* [Aim of the task]:
How many lines in the records below hold the string "orthorhombic"? Please answer with the number and nothing more.

(Saved data entries)

== == ==

At the vdW-DF3-opt1 level, NaAgCdSnO<sub>4</sub> (space group #82) shows a volume of 16.0 Å³/atom.

At the PET-MAD-S 1.6 (machine-learned potential) level, GaAlPN (space group #25) shows an elastic Debye temperature of 571.8 K.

First-principles data

r2SCAN+rVV10 predicts that initially bare C-type (bixbyite) In2O3(111) after HBr adsorption to a surface coverage of 1.7 per square nanometer (1.78 nm² supercell) has a mean Bader charge before the modification (surface In bonded to 1 Br of the added atoms) of 1.89 e, a mean Bader charge after the modification (surface In bonded to 1 Br of the added atoms) of 1.91 e, a mean length of the intact back bonds to O before the modification (surface In bonded to 1 Br of the added atoms) of 2.152 Å and a mean length of the intact back bonds to O after the modification (surface In bonded to 1 Br of the added atoms) of 2.187 Å.
r2SCAN+rVV10 predicts that HNEtMe adsorbed on TiN(111), with a full layer of NH in the places of the next N (molecular adsorption, coverage 1.08 nm⁻²) (remark: an idealized termination) has a deformation energy of the surface of 0.04 eV, a deformation energy of the adsorbate of 0.01 eV, an interaction energy of the deformed adsorbate and surface of -0.53 eV and a nonlocal dispersion term of the adsorption energy of -0.31 eV.
r²SCAN gives a tungsten interstitial in diamond cubic Si (charge-neutral) a distance from W to Si (the 4 nearest Si) of 2.44 Å, a stretching force constant between W and Si (the 4 nearest Si) of 6.9 eV/Å², a distance from W to Si (the 5th to 10th nearest Si) of 2.75 Å and a stretching force constant between W and Si (the 5th to 10th nearest Si) of 2.9 eV/Å².
RPBE//r2SCAN+rVV10 predicts that the reaction Ru(dmbd)(CO)3 → Ru(dmbd)(CO)2* + CO* (Ru(dmbd)(CO)3 = tricarbonyl(2,3-dimethylbutadiene)ruthenium) on bare Pt(111) (1.07 nm² cell) (remark: r2SCAN+rVV10 missed its lab check on barriers; its electronic state is in doubt) has a transition-state energy (relative to the separated reactants) of 0.07 eV.
HSE06-D3(BJ)//r2SCAN+rVV10 with a CCSD(T) cluster correction gives the etch step (*Ge)2(*GeH)Si(OH) + HBr(g) → (*Ge)2(*GeH)SiBr + H2O(g) (HBr replacing OH) on Si0.5Ge0.5(100), with OH on each dimer's Si and H on its Ge, on alternate sides of the row (at the Si that starts bonded to O at 1.66, Ge at 2.39, Ge at 2.39 and Ge at 2.46 Å, whose 1.66 Å bond breaks, 1.22 nm² cell) (remark: r2SCAN+rVV10 missed its lab check on barriers; one random arrangement of the alloy) an activation barrier (from the adsorbed state) of 0.74 eV, a transition-state energy (relative to the separated reactants) of 0.35 eV and a reverse barrier (from the adsorbed products) of 1.04 eV.
r²SCAN predicts that the 11 O atoms (those within 4 Å of the defect) at an O vacancy (charge 0; the missing O was bonded to 3 In and 1 Zn; nearest metals In at 1.4 Å, In at 2.0 Å, In at 2.7 Å, Zn at 2.7 Å and Ga at 3.1 Å) in amorphous InGaZnO4 quenched at 3 K/ps (remark: not checked against measurements; a learned potential made the glass; it may ionize in a larger cell) has a mean initial-state O 1s binding-energy shift (relative to the same atoms without the defect) of 0.10 eV.
PBE0-D3(BJ)/SMD//B3LYP-D4 predicts that the reaction of the HF2⁻ ion with Ge(GeH3)2(SiH3)-H (a cluster model of SiGe) in water that breaks the Ge-H bond (reactants plus 3 explicit H2O, etchant conc. 1 M, direct non-adduct route) (remark: this method missed its lab check; the change with temperature is unreliable; ωB97M-V's barriers for Ge and SiGe are far above those from measured etch rates) has a log10 of the Eyring rate per bond in s⁻¹ (80 °C, 1 mol/L of etchant) of -8.8.
r2SCAN on HSE06 geometries gives a complex of an aluminum monovacancy and chlorine replacing oxygen in alpha-Al2O3 (charge -1, spin 1/2, about C1 symmetry, nucleus: Al with 6 O at 1.76 to 2.08 Å, 1.95 Å from the atom with the most spin) (remark: the isotropic part lacks core polarization) an isotropic ²⁷Al hyperfine coupling a of -14.8 MHz and an axial ²⁷Al hyperfine coupling b (A∥ = a + 2b) of 0.82 MHz.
Computed values

Formula & Symmetry & Case & Functional & Remark & Highest optical phonon frequency at Γ [cm⁻¹] \\
\hline
hexagonal AuBeAs & P63mc, hexagonal & - & BEEF-vdW & without LO-TO splitting & 473 \\
rhombohedral NiSnF6 & R-3, rhombohedral & - & MACE-MPA-0 (machine-learned potential) & without LO-TO splitting & 595 \\
Rb2SCl6 & Fm-3m & - & r²SCAN & without LO-TO splitting & 342 \\
monoclinic ZrMoS4 & Pm, monoclinic & +1.5% biaxial strain in the (001) plane & rVV10 & without LO-TO splitting & 364 \\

At the r²SCAN with spin–orbit coupling level, Heusler Cu2HfAl in Fm-3m, cubic (r2SCAN-optimized geometry) shows a ballistic conductance per unit area across the (001) plane of 0.589 ×10¹⁵ S/m², a ballistic conductance per unit area across the (110) plane of 0.629 ×10¹⁵ S/m² and a ballistic conductance per unit area across the (111) plane of 0.673 ×10¹⁵ S/m².

At the transition-state theory on HSE06-D3(BJ)//r²SCAN+rVV10 level, the reaction [C4H9S]* + Hf(NMe2)4 → NMe2* + [C4H9S]Hf(NMe2)3 (Hf(NMe2)4 = tetrakis(dimethylamido)hafnium) at a full inhibitor layer of butanethiol (bound by BuSH + OH* → C4H9S* + H2O; 3.3 per nm²) on amorphous HfO2 with 6.7 OH per 100 Å² of surface (1.19 nm² supercell, gas pressure 10 Pa) (remark: not checked against measurements; from a constrained structure, not a true saddle; one patch of a glass that a learned potential made; with estimated vibrations) shows a log10 of the net turnover frequency in s⁻¹ at 150 °C, neglecting competing reactions of -11.5, a log10 of the net turnover frequency in s⁻¹ at 250 °C, neglecting competing reactions of -10.8 and a log10 of the net turnover frequency in s⁻¹ at 350 °C, neglecting competing reactions of -10.3.

At the scalar-relativistic LDA level, an isolated pair of neutral Mg and Si atoms (lowest electronic state found, relative to the separate atoms) (remark: not checked against measurements) shows an E_int at R = 2.4 Å of -1.465 eV.

At the r²SCAN+rVV10 level, wurtzite ZnO with 4.17% of the anions replaced by Se (Zn48O46Se2 supercell, cell shape and volume relaxed to zero stress) (remark: not checked against measurements) shows an a-axis length of 3.254 Å and a lattice constant c of 5.245 Å.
First-principles data

Hf5Co4Zn in P4/mmm, tetragonal, (110)-oriented surface, slab thickness = 6.7 Å by hybrid DFT (HSE06) => near-Fermi-level density of states (DOS, window half-width ≈ 0.2 eV) 0.408 states/eV per atom, spin polarisation near the Fermi level 18.75 %, highest spin magnetic moment among all atomic sites 1.700 μ_B
In4GaAlAs6 in C222, orthorhombic, point defect Sn(In) (site 1 of 2), on 1 of 8 sublattice sites by DFT (r2SCAN) (remark: doubtful) => substitution energy 1.22 eV
BeSiSb2 in I-42d, tetragonal, (110)-oriented surface, slab thickness = 6.1 Å by LAK (remark: doubtful) => workfunction 5.04 eV
PdNi5Te4Se4 in Imm2, orthorhombic by mBEEF => calculated bandgap 0.00 eV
DFT results

[PBEsol+DMFT] Mn2CoNi5 (P4/mmm), neutral Mn vacancy (next to 4 Co and 8 Ni), 32-atom cell: largest lasting magnetic moment of any d shell in the paramagnetic regime = 3.507 μ_B, largest instantaneous d-shell moment m_inst = 3.673 μ_B
[PBEsol+DMFT] monoclinic Rb₂MnCu₂Te₄ (C2/m), (110) facet, 7.6-Å-thick slab: largest lasting magnetic moment of any d shell in the paramagnetic regime = 3.641 μ_B, largest instantaneous d-shell moment m_inst = 3.786 μ_B
[PBEsol+DMFT] L10 CoPt: largest lasting magnetic moment of any d shell in the paramagnetic regime = 1.412 μ_B, largest instantaneous d-shell moment m_inst = 1.850 μ_B
[PBEsol+DMFT] tetragonal WPd₃ (I4/mmm): largest lasting magnetic moment of any d shell in the paramagnetic regime = 0.012 μ_B, largest instantaneous d-shell moment m_inst = 0.792 μ_B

Calculations on the reaction Si-O + HF → Si-F + H-O of one molecule with one Si-O bond in organosilicate glass (SiCOH) with CH3/Si = 2/3 (Si27C18O45H54 model) (at one 1.63 Å bond picked as typical, with the attacked Si bonded to 3 O and 1 C, and the leaving O to 2 Si at an angle of 148° to the bond, in the product) with r²SCAN+rVV10 (remark: the glass is a bond-switching model) yield a Si–O distance (attacked atom to leaving atom) of 3.05 Å, a distance from the molecule-derived F to the attacked Si site of 1.60 Å, an internuclear distance r from the transferred H to the F of the attacking molecule of 3.40 Å and a r(leaving O···transferred H) of 0.97 Å.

Crystal, Space group, Case, Method, Calculated smallest direct gap [eV]
Al4SnO8, No. 12, +1.5% equibiaxial strain in (001), r2SCAN, 4.250
NaMgAs, No. 129, -1.5% equibiaxial strain in (001), PBE0, 2.492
Calculated properties

- zirconium nickel silicide (ZrNiSi) in Pnma: r2SCAN+rVV10 E$_f$ -0.95 eV atom⁻¹
- MgMn$_2$O(PO$_4$)$_2$ in Pnma: r2SCAN+U (remark: the magnetic order is undecided) maximum local magnetic moment 3.43 Bohr magnetons, net magnetization 0.58 T, magnetic energy difference ΔE = E$_{other}$ − E$_{FM}$ (lowest-energy other order) 0.0 meV per magnetic atom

First-principles data

Crystal & Theory & Result \\
\hline
AlSb(110)/Sr$_{3}$V$_{2}$O$_{8}$(01-12) & r2SCAN+rVV10 & separation work 0.876 J/m²; shortest nearest-neighbour distance across the interface 1.77 angstrom; potential step due to the interface dipole 1.45 eV \\
Sm(0001)/Ir(111) & r2SCAN+rVV10 & separation work 4.59 J/m²; shortest nearest-neighbour distance across the interface 2.61 angstrom; work function difference (Sm minus Ir) -2.23 eV \\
First-principles data

## zinc-blende cadmium sulfide, under biaxial strain of +1.5% in the (111) plane
PBEsol results
remark: without LO-TO splitting
top zone-centre optical mode: 228 1/cm
measured: CdS (F-43m): highest zone-centre phonon = 246 cm⁻¹ (film, 4.1 nm, 100 K, in situ resonant Raman)

## Si₃C [R3m], under uniaxial strain of -3% in the [0001] direction, other dimensions fixed
Tersoff (force field) results
remark: without LO-TO splitting
top zone-centre optical mode: 922 1/cm

## Ti₂PbSrO₆ [Pmm2]
SevenNet-0 (machine-learned potential) results
remark: doubtful: it relaxed to a cell whose proportions differ from the given one's by over 8%; without LO-TO splitting
top zone-centre optical mode: 757 1/cm

## AlGaInAs₃ [Cm]
SevenNet-l3i5 (machine-learned potential) results
remark: without LO-TO splitting
top zone-centre optical mode: 326 1/cm

## Fe2PtNi5 [Pmmm]
EAM (force field) results
remark: without LO-TO splitting
top zone-centre optical mode: 304 1/cm

## ordered In₂.₅Al₀.₅N₂P [Cm]
PBE results
remark: without LO-TO splitting
top zone-centre optical mode: 633 1/cm

## ZrSiC₂ [P6₃mc]
PET-MAD-S 1.6 (machine-learned potential) results
remark: without LO-TO splitting
top zone-centre optical mode: 828 1/cm

## SnZrPbSrO₆ [Pm]
SevenNet-l3i5 (machine-learned potential) results
remark: without LO-TO splitting
top zone-centre optical mode: 712 1/cm

## S [P3121]
PBEsol results
remark: without LO-TO splitting
top zone-centre optical mode: 473 1/cm
measured: S (orthorhombic S8, Fddd): highest zone-centre phonon = 470 cm⁻¹ (powder, Raman)

## ordered GaSb₀.₅As₀.₅ [P3m1]
PBE results
remark: without LO-TO splitting
top zone-centre optical mode: 242 1/cm

## Mg2MoN2F [P-6m2]
PET-MAD-S 1.6 (machine-learned potential) results
remark: without LO-TO splitting
top zone-centre optical mode: 646 1/cm

## copper indium oxide [P6₃/mmc]
revPBE results
remark: without LO-TO splitting
top zone-centre optical mode: 657 1/cm
measured: CuInO2 (3-layer polytype, R-3m): highest zone-centre phonon = 678 cm⁻¹ (powder, Raman)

Q: What does DFT (r2SCAN) give for Ga3BP3Sb [Amm2]?
A: The volume is 19.7 Å³/atom.

Task: estimate the DFT (r2SCAN) result for VTiO4 [Pnc2].
Answer: volume 9.9 Å³/atom

Task: estimate the DFT (PBEsol) result for Rb6Cs2TeSe3 [Fmm2].
Answer: calculated band gap 1.72 eV

Q: What does optB88-vdW give for RuTa3 [Cmcm]?
A: The formation energy is -0.23 eV/atom.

First-principles data

Co2NbSbS2 (space group Pmn21, No. 31), neutral vacant S site (next to 3 Co and 1 Nb), 24-atom cell, from the pure elements by PET-OMAD-S (machine-learned potential) => E_f 2.88 eV
GaAlNaKTe4 (space group I222, No. 23) by PET-OMAD-S+D3(BJ) (machine-learned potential) => G_Hill 17.72 GPa, VRH Young's modulus 43.95 GPa, max. Γ phonon freq. (computed cell) 314.3 1/cm, energy of mixing ΔE_mix (reference states: KNaAl2Te4 and KNaGa2Te4, both in space group I422) 0.896 meV/atom, ν (Hill average) 0.240, polycrystalline longitudinal elastic wave velocity vl 3.180 km/s
CuZrSiAs (space group P4/nmm, No. 129), (100) face, 3.6 Å film by DFT-PBEsol => electronic density of states near the Fermi level (within about 0.2 eV) 0.662 states/eV per atom
SnGe2 (space group P-3m1, No. 164), (10-11) face, 10.5 Å film, hydrogen-capped by DFT-PBE => nucleus-to-nucleus film thickness excluding hydrogen atoms 8.285 Å, d_min (non-H atoms only) 2.496 Å
Al10Sb5PAs4 (space group P1) by PET-MAD-S 1.6 (machine-learned potential) => G_Hill 33.81 GPa, VRH Young's modulus 85.13 GPa, max. Γ phonon freq. (computed cell) 384.1 1/cm, energy of mixing ΔE_mix (reference states: Al5P3As2 and Al5Sb3As2, both in space group Imm2) 14.18 meV/atom
BAl2N3 (space group Cm, No. 8) by DFT-PBE => avg. distance from B to its 4 NNs 1.661 Å
AgCaP (space group P-62m, No. 189), neutral Ca interstitial, 27-atom cell, from the pure elements by DFT-PBEsol (remark: doubtful: it includes the strain energy of another functional's geometry) => E_f 3.90 eV
CdPb2S2Se (space group P3m1, No. 156), Bi substituting for Cd, 1 in 4 by DFT-PBE (remark: doubtful) => substitution energy E_sub 0.80 eV
alpha-titanium, (0001) face, 9.2 Å film by DFT-PBE => electronic density of states near the Fermi level (within about 0.2 eV) 1.695 states/eV per atom
Pt3TaS8, ultrathin sheet by DFT-PBEsol => work function φ 5.15 eV
ZrHfN2 (space group Pmmn, No. 59), (100) face, 7.9 Å film by DFT-PBE => work function φ 3.73 eV
TiWCr2C2 (space group P4mm), (110) surface, 6.4 Å film by DFT-PBEsol (remark: doubtful) => γ_surf 2.29 J/m²
NiV2O6 (space group C2/m) by DFT (LDA) (remark: doubtful) => orientationally averaged effective hole mass (harmonic average) 3.242 m_e
NaLiNb2O6 (space group R3), neutral Li interstitial, 40-atom cell, from the pure elements by DFT-PBEsol => E_f -0.77 eV
AlScCTe (space group R3m, No. 160), (11-20) face, 7.6 Å film by DFT-PBEsol => ionization potential (IP) 4.19 eV
SnPbCl4 (space group Pmn21, No. 31) by PET-OMat-S (machine-learned potential) => volume 28.8 Å³ per atom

DFT results

WC gives Mg$_{2}$BiAsP$_{2}$ (No. 1) (remark: doubtful: it includes the strain energy of another functional's geometry) a mixing enthalpy with respect to C2 Mg$_{2}$AsP$_{3}$ and C2 Mg$_{2}$Bi$_{3}$As of 20.50 meV atom⁻¹.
First-principles data

compound, symmetry, system, method, remark, net μ_spin per cell [Bohr magnetons], maximum local spin moment [Bohr magnetons]
trigonal Ba3Au2Zn2As4, "P-3m1, No. 164", "cadmium substitutional on gold (Cd_{Au}), 1 out of 6", optB88-vdW, doubtful, 0.163, 0.006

Computed values

## perovskite CaSnO3(100)/Na3OCl(110) stack
r2SCAN+rVV10 results
interface separation energy: 0.79 J m⁻²
smallest cross-interface atomic separation: 2.17 Å
interfacial dipole: 1.56 eV

## F-43m GaN(110) on Pnma Ca3SiO(001)
r2SCAN+rVV10 results
interface separation energy: 1.49 J m⁻²
smallest cross-interface atomic separation: 2.30 Å
interfacial dipole: 2.50 eV

## PtSn2(111)/K2HgO2(001) interface
r2SCAN+rVV10 with HSE06 band edges results
remark: this method failed a lab check: a barrier's change between two metals on one substrate
φBn: 0.88 eV
φBp: 2.41 eV

## crystalline IrMo on amorphous HfSiO4
r2SCAN with HSE06 band edges results
remark: a learned potential made the glass; doubtful
φBp: 4.141 eV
Simulation summary

Formula	Symmetry	Theory	Remark	Energy of mixing from Sr4SbBr5 and Ba4SbBr5 in the C2/m structure [meV/atom]
Sr$_{2}$Ba$_{2}$SbBr$_{5}$	Immm	DFT-HSE06	doubtful: it includes the strain energy of another functional's geometry	-14.23
Sr$_{3}$BaSbBr$_{5}$	Imm2	DFT-PBEsol	doubtful: the cell and its end members may not have kept one structure	-10.69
Simulation summary

Hf2TiCrN4 (space group Pmm2) (-0.8% biaxial strain in the (100) plane) was studied in HSE06, where its total magnetic moment per atom equals 0.4 μB/atom.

At the r2SCAN level, CuF4Li2 (#12) shows a maximum atomic magnetic moment μ_max of 0.76 μ_B, a magnetization of 0.00 T and an energy by which FM order is favored over the best competing order of -1 meV per magnetic atom.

Simulation summary

According to r2SCAN meta-GGA, Pt5NiCr2 in I4/mmm, #139 has a calculated Eg of 0.00 eV. According to HISS, Li7Nb in Fm-3m, #225 has a calculated Eg of 0.00 eV. In the lab, GaP (F-43m) shows a hole mass of 0.5 m_e (298 K). In the lab, GaP (P63mc) shows a band gap of 2.19 eV (nanostructure, film, 10 K, photoluminescence excitation). According to HSE06 hybrid DFT, wurtzite gallium monophosphide has a calculated Eg (direct) of 2.175 eV and a harmonic average of the effective mass of holes over crystal directions of 0.285 mₑ. Experimentally, RbTmO2 (R-3m) has a = 3.44, c = 19.4 Å (diffraction). According to GGA-PBEsol, RbTmO2 in R-3m has a cell length a of 3.425 Å, a c lattice constant of 19.20 Å, a crystal density of 7.314 g/cm³ and a mean NN distance of 2.422 Å. According to CAM-B3LYP, GaCrSe3 in P2_1/m, #11 (spins antiparallel between neighbouring (010) planes) has a magnetic moment per atom of 0.00 Bohr magnetons per atom. At the GGA-PBEsol level, Al5NiRu5Nb in I-4m2, #119 shows a bulk modulus B0 of 218 GPa. At the r2SCAN meta-GGA level, HfBi2PbO6 in R3, #146 (remark: doubtful: the cell is unstable against strain in DFT) shows an elastic stiffness coefficient c11 of 134.3 GPa, an elastic stiffness coefficient c12 of 131.0 GPa, an elastic stiffness coefficient c13 of 47.89 GPa, an elastic stiffness coefficient c33 of 72.00 GPa and an elastic stiffness coefficient c44 of 16.83 GPa. According to PET-MAD-S 1.6 (machine-learned potential), lithium hexafluoroplumbate(IV) (Li2PbF6) in P321, #150 (remark: without LO-TO splitting) has a highest phonon wavenumber at q = 0 (without LO–TO splitting) of 536 1/cm.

Calculated properties

1. Ag2SO3 (P21/c), Bi substituting for S, 1 in 8: r2SCAN+rVV10 total spin magnetic moment of the cell 0.993 Bohr magnetons, largest atomic spin magnetic moment 0.150 Bohr magnetons
2. Hf₂GeSb (R3m, #160), neutral Ge-site vacancy (V_Ge), 28-atom cell: HSE06 density of electronic states g(E) within roughly 0.4 eV on either side of the Fermi level 0.402 states/eV per atom
3. Mg₅In₆Ga (Immm, #71): HSE06 density of electronic states g(E) within roughly 0.4 eV on either side of the Fermi level 0.353 states/eV per atom
4. Zr₃TiO₈ (Cm, #8): rigid-ion Morse (force field) enthalpy of mixing ΔH_mix from the C2/m end members TiO₂ and ZrO₂ 20.10 meV/atom
5. Sr₈ZnBi₅ (I-4, #82), neutral H interstitial (Hᵢ), 28-atom cell: PBEsol density of electronic states g(E) within roughly 0.4 eV on either side of the Fermi level 0.337 states/eV per atom
6. Ti2TaGe2 (P4/mbm), neutral Ta vacancy, 30-atom cell: LDA density of electronic states g(E) within roughly 0.4 eV on either side of the Fermi level 0.618 states/eV per atom
7. Pd₆AgSb (P4/mmm, #123), neutral Sb-on-Ag antisite defect (Sb_Ag), 32-atom cell: HSE06 density of electronic states g(E) within roughly 0.4 eV on either side of the Fermi level 0.431 states/eV per atom
8. Mg₂PdAu₈(110) surface (C2/m, #12), 11.6 Å film: r2SCAN mean NN distance 2.782 Å, film thickness measured between the outermost atomic centers 11.01 Å, closest atom–atom distance 2.710 Å
9. Ir₄Zn₅ (I4/mmm, #139): PET-OMat-S (machine-learned potential) (remark: without LO-TO splitting) highest Γ-point phonon frequency 207 cm-1
10. Ni9Ga3B2C (P-3m1): EV93 density of electronic states g(E) within roughly 0.4 eV on either side of the Fermi level 0.557 states/eV per atom
11. Sc₃TiN₄ (Cmmm, #65), N-site C (C_N) (next to 5 Sc and 1 Ti), 1 in 16: r2SCAN unit-cell parameter a 6.279 Å, lattice parameter b 8.845 Å, cell length c 3.131 Å, mean distance between the dopant and its 6 nearest neighbours 2.213 Å, relative change in mean atomic volume 0.742 %
12. FePtPd₆Ni₈ (Cmmm, #65): PBEsol net magnetization 0.67 μB/atom
13. Ca2LaCu (P4mm), (110) surface, 5.1 Å film: HISS+SOC (remark: doubtful: it includes the strain energy of another functional's geometry) surface formation energy 0.52 J m⁻²
14. MgSc₂In (Fm-3m, #225), neutral Mg-site vacancy (V_Mg), 32-atom cell, from the pure elements: PBEsol energy of formation 0.98 eV
15. PbSe₂(110) surface (Pa-3, #205), 10.1 Å film: HSE12 VBM depth below vacuum 4.80 eV
16. InGa₃PAs₃ (Amm2, #38), Ga-site Ge (Ge_Ga) (next to 2 As and 2 P), 1 in 12: r2SCAN+D3(BJ)-ATM computed energy of the lowest unoccupied state relative to the highest occupied state 0.000 eV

== == ==

* [Task response]:
3